I have also found the following as a reason that blocks labels
starting with a digit :

If the character on both sides of a CS is an EN or an AN, the
labels fail the Character Grouping requirement.

Is this statement true for all cases? As far as I know, there are many
examples that pass the grouping requirements but will be  blocked because
of this rule. For example: ۱۲۳.۱۲۳.com

I also don't agree with the following answer by Harald:

' What is your reason to believe that domains are an LTR context? The
idea that domain names may occur in free text has been a basic
assumption behind the bidi work. If they didn't, the document would be a
lot shorter. '

I think every text areas has a default direction, and some of them may
change by detecting the input text.
If I correctly recall the Haralds answer during the IETF Dublin meeting,
he said ' -bidi is designed to prevent confusions in any text editors
that you write the label not only the URL parser applications'. As far
as I know in the West no one types in RTL areas, but it surely will become
shorter if we assume the default will be RTL. [do you mean LTR]

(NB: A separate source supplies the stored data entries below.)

Simulation summary

When TlHgBr5 in C2/c is calculated with r2SCAN+rVV10, the computed lowest direct bandgap is 0.72 eV and the computed band gap with SOC is 0.71 eV.
When Cs3YNp2Se6 in C2/m is calculated with hybrid DFT (HSE06), the computed lowest direct bandgap is 1.79 eV.
When Na2Te4O9 in P-1 is calculated with hybrid DFT (HSE06), the computed lowest direct bandgap is 4.38 eV, the computed band gap with SOC is 4.20 eV and the computed smallest same-k valence-to-conduction gap with SOC is 4.34 eV.
We ran hybrid DFT (HSE06) on AsAuSr₂ in R3̄m and found that its computed lowest direct bandgap is 0.90 eV, its computed band gap with SOC is 0.38 eV and its computed smallest same-k valence-to-conduction gap with SOC is 0.78 eV.
When F₄Fr₂Zn in I4/mmm is calculated with hybrid DFT (HSE06), the computed lowest direct bandgap is 7.13 eV, the computed band gap with SOC is 6.33 eV and the computed smallest same-k valence-to-conduction gap with SOC is 6.64 eV.
When Ac₂FNTe in I4̄m2 is calculated with hybrid DFT (HSE06), the computed lowest direct bandgap is 2.76 eV, the computed band gap with SOC is 2.37 eV and the computed smallest same-k valence-to-conduction gap with SOC is 2.41 eV.
When BaCaF₆Mg in P3̄1c is calculated with hybrid DFT (HSE06), the computed lowest direct bandgap is 8.87 eV and the computed band gap with SOC is 8.86 eV.
We ran r2SCAN+U on K₂O₁₂U₃W in P1̄ and found that its computed lowest direct bandgap is 1.53 eV and its computed band gap with SOC is 1.20 eV.
We ran hybrid DFT (HSE06) on Fr₂O₈V₃ in P4bm and found that its computed lowest direct bandgap is 3.09 eV and its computed band gap with SOC is 3.09 eV.
We ran hybrid DFT (HSE06) on Br₂Cs₂I₄V in P1̄ and found that its computed lowest direct bandgap is 1.11 eV.
We ran hybrid DFT (HSE06) on IrLa₂NiO₆ in P2₁/c and found that its computed lowest direct bandgap is 1.42 eV.
We ran hybrid DFT (HSE06) on Ce2InS5 in Pbam and found that its computed lowest direct bandgap is 0.63 eV.
We ran r2SCAN+U on FeMgO₁₄P₄V in P1 and found that its computed lowest direct bandgap is 1.13 eV.
When CdInGaTe2Se2 in C2 is calculated with hybrid DFT (HSE06), the computed lowest direct bandgap is 1.80 eV, the computed band gap with SOC is 1.62 eV and the computed smallest same-k valence-to-conduction gap with SOC is 1.62 eV.
When Bi₂CdO₂Se₂ in P4₂/nmc is calculated with hybrid DFT (HSE06), the computed lowest direct bandgap is 2.08 eV, the computed band gap with SOC is 1.45 eV and the computed smallest same-k valence-to-conduction gap with SOC is 1.64 eV.
When B₂Fr₂S₅ in Cmcm is calculated with hybrid DFT (HSE06), the computed lowest direct bandgap is 3.55 eV, the computed band gap with SOC is 3.54 eV and the computed smallest same-k valence-to-conduction gap with SOC is 3.54 eV.
We ran hybrid DFT (HSE06) on Li₆O₇Rh₂ in P1̄ and found that its computed lowest direct bandgap is 1.41 eV.
We ran hybrid DFT (HSE06) on SrAg2SnBr6 in R-3 and found that its computed lowest direct bandgap is 3.74 eV, its computed band gap with SOC is 3.57 eV and its computed smallest same-k valence-to-conduction gap with SOC is 3.64 eV.
We ran hybrid DFT (HSE06) on MnO₇Rb₂V₂ in P4₂/mnm and found that its computed lowest direct bandgap is 3.77 eV.
When K3MoN3 in Cmcm is calculated with hybrid DFT (HSE06), the computed lowest direct bandgap is 2.20 eV and the computed band gap with SOC is 2.18 eV.
We ran hybrid DFT (HSE06) on BaBiFS₂ in P4/nmm and found that its computed lowest direct bandgap is 1.32 eV, its computed band gap with SOC is 0.82 eV and its computed smallest same-k valence-to-conduction gap with SOC is 0.82 eV.
We ran hybrid DFT (HSE06) on RbAg2MnCl8 in P-1 and found that its computed lowest direct bandgap is 1.41 eV.
We ran hybrid DFT (HSE06) on AgGe2O2(AsO4) in C2/c and found that its computed lowest direct bandgap is 4.02 eV and its computed band gap with SOC is 3.82 eV.
We ran GW (G0W0 from r2SCAN) on monoclinic lanthanum orthovanadate and found that its computed lowest direct bandgap is 5.84 eV, its QP renormalization factor Z_VBM is 0.75, its spectral weight of the quasiparticle peak at the CBM is 0.75, its computed band gap with SOC is 5.72 eV and its computed smallest same-k valence-to-conduction gap with SOC is 5.84 eV. Measurements on it find a band gap of 3.5 eV (monoclinic monazite, powder).
When C₁₀H₆Cl₆CoN₂ in P4̄b2 is calculated with hybrid DFT (HSE06), the computed lowest direct bandgap is 3.99 eV.
We ran hybrid DFT (HSE06) on Y4N2SeS2 in C2/m and found that its computed lowest direct bandgap is 2.34 eV and its computed band gap with SOC is 2.27 eV.
When MnMoO3(SeO3)·H2O in P-1 is calculated with r2SCAN+U, the computed lowest direct bandgap is 1.86 eV.
When EuO₁₂P₄Tl₂ in I4̄ is calculated with DFT (r2SCAN), the computed lowest direct bandgap is 0.20 eV and the computed band gap with SOC is 0.05 eV.
When Li4Ni2OF7 in Cm is calculated with hybrid DFT (HSE06), the computed lowest direct bandgap is 2.99 eV.
We ran hybrid DFT (HSE06) on GaGdGe₂O₇ in P2₁/c and found that its computed lowest direct bandgap is 5.10 eV.
We ran hybrid DFT (HSE06) on BrCuLaNb₂O₇ in P4/mmm and found that its computed lowest direct bandgap is 1.82 eV.
When Tl3MnBr5 in I4/mcm is calculated with hybrid DFT (HSE06), the computed lowest direct bandgap is 3.57 eV and the computed band gap with SOC is 3.23 eV.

I also disagree with preventing the mix of AN and EN in the protocol:
First because they have different shapes for 4,5,6. Second, this rule 
does not prevent confusion in other cases.  Consider : ج۱۲۳.ب١٢٣.com as 
an example. Is it possible for a user who looks at this label to tell 
which digit sets has been used in which label ? And also tell which 
label was entered first? If the user can answer these questions by 
looking at this domain s/he can also find out if I mix the digits.

I think this rule not only does not solve the problem but also brings
more confusion to the users. The registries still need some rules on
top of the protocol.

Different registries have different requirements depending on the 
variety of languages they wish to support. Some may require mixed AN, EN 
labels. Let us just design safe guidelines to serve the communities.